THE PROBLEM: Please return every line below that contains the string "phases".

Records from a dataset

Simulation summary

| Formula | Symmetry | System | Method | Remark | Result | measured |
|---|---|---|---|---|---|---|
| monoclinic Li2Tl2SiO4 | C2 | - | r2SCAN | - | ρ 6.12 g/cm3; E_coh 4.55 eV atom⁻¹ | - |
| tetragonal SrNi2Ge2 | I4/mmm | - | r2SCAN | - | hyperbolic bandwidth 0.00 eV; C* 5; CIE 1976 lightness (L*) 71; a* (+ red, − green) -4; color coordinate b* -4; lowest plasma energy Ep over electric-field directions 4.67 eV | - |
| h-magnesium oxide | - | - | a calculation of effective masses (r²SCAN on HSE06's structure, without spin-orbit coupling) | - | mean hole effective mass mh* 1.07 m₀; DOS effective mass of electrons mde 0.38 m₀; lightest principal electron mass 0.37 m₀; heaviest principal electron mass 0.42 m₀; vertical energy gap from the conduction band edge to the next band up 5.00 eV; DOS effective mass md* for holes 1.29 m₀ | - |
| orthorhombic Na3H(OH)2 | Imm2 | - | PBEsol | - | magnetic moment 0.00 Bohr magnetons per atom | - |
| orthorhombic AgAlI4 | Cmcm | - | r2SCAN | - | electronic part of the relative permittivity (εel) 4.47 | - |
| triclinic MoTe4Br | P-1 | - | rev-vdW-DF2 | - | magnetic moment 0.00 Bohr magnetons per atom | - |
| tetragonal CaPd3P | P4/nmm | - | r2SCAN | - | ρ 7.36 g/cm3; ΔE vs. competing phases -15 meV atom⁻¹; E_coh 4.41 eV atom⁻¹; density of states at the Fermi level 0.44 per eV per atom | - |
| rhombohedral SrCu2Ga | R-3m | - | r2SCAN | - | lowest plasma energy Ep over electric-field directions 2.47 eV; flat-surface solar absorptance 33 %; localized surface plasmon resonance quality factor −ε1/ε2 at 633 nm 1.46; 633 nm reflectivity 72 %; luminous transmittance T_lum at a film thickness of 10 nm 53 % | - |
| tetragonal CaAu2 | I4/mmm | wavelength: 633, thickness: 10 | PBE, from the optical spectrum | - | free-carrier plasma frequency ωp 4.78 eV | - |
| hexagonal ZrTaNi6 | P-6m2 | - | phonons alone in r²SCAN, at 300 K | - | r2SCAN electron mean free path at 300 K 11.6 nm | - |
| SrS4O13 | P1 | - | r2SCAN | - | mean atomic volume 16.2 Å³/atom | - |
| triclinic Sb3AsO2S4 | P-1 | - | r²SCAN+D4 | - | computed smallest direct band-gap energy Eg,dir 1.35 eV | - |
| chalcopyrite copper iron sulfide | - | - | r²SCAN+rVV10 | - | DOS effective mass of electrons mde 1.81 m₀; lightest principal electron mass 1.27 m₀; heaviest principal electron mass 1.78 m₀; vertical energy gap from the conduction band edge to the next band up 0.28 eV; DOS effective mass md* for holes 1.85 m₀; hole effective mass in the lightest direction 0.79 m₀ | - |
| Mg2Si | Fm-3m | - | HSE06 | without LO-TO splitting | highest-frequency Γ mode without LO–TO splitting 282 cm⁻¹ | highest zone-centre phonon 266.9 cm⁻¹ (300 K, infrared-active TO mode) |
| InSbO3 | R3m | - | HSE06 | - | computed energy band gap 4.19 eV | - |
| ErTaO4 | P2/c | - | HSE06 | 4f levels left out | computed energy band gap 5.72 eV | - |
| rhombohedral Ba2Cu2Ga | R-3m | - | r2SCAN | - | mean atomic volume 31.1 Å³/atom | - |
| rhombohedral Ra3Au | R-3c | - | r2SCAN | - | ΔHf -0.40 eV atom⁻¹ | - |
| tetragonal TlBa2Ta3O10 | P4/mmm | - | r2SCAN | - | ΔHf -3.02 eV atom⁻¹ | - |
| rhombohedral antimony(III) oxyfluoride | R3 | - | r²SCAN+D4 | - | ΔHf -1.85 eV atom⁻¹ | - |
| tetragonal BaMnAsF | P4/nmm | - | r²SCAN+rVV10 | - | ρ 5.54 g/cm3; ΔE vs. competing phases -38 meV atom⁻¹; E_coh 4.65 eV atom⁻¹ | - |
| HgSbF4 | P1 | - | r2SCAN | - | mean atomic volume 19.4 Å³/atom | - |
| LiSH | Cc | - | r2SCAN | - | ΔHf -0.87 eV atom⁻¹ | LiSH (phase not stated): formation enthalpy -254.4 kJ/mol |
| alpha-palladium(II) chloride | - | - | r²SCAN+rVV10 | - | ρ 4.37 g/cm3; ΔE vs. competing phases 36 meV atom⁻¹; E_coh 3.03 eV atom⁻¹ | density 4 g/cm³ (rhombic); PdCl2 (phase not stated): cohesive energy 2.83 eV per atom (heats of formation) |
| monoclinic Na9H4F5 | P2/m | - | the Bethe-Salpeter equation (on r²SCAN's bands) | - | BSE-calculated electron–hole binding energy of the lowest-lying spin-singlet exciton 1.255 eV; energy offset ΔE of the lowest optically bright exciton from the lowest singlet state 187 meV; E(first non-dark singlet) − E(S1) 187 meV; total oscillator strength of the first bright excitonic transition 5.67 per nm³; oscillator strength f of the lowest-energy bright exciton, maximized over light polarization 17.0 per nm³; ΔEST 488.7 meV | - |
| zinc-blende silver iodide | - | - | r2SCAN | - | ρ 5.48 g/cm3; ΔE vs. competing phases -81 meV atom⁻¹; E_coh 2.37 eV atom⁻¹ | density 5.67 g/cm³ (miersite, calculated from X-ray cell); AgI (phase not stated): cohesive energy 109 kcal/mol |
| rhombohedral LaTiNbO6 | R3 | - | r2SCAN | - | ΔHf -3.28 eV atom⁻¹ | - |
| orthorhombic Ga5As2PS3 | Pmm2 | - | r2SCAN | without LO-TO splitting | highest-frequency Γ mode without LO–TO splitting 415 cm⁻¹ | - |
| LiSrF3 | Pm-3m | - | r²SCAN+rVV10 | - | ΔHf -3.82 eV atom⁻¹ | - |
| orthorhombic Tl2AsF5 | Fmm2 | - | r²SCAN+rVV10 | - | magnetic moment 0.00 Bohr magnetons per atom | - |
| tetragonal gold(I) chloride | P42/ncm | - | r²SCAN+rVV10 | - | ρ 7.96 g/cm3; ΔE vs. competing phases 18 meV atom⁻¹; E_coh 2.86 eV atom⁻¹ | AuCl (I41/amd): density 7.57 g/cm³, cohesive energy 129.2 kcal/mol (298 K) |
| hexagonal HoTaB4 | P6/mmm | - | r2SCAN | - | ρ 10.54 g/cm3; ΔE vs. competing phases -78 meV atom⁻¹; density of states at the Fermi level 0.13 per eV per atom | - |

WRITTEN SOLUTION:
| tetragonal CaPd3P | P4/nmm | - | r2SCAN | - | ρ 7.36 g/cm3; ΔE vs. competing phases -15 meV atom⁻¹; E_coh 4.41 eV atom⁻¹; density of states at the Fermi level 0.44 per eV per atom | - |
| tetragonal BaMnAsF | P4/nmm | - | r²SCAN+rVV10 | - | ρ 5.54 g/cm3; ΔE vs. competing phases -38 meV atom⁻¹; E_coh 4.65 eV atom⁻¹ | - |
| alpha-palladium(II) chloride | - | - | r²SCAN+rVV10 | - | ρ 4.37 g/cm3; ΔE vs. competing phases 36 meV atom⁻¹; E_coh 3.03 eV atom⁻¹ | density 4 g/cm³ (rhombic); PdCl2 (phase not stated): cohesive energy 2.83 eV per atom (heats of formation) |
| zinc-blende silver iodide | - | - | r2SCAN | - | ρ 5.48 g/cm3; ΔE vs. competing phases -81 meV atom⁻¹; E_coh 2.37 eV atom⁻¹ | density 5.67 g/cm³ (miersite, calculated from X-ray cell); AgI (phase not stated): cohesive energy 109 kcal/mol |
| tetragonal gold(I) chloride | P42/ncm | - | r²SCAN+rVV10 | - | ρ 7.96 g/cm3; ΔE vs. competing phases 18 meV atom⁻¹; E_coh 2.86 eV atom⁻¹ | AuCl (I41/amd): density 7.57 g/cm³, cohesive energy 129.2 kcal/mol (298 K) |
| hexagonal HoTaB4 | P6/mmm | - | r2SCAN | - | ρ 10.54 g/cm3; ΔE vs. competing phases -78 meV atom⁻¹; density of states at the Fermi level 0.13 per eV per atom | - |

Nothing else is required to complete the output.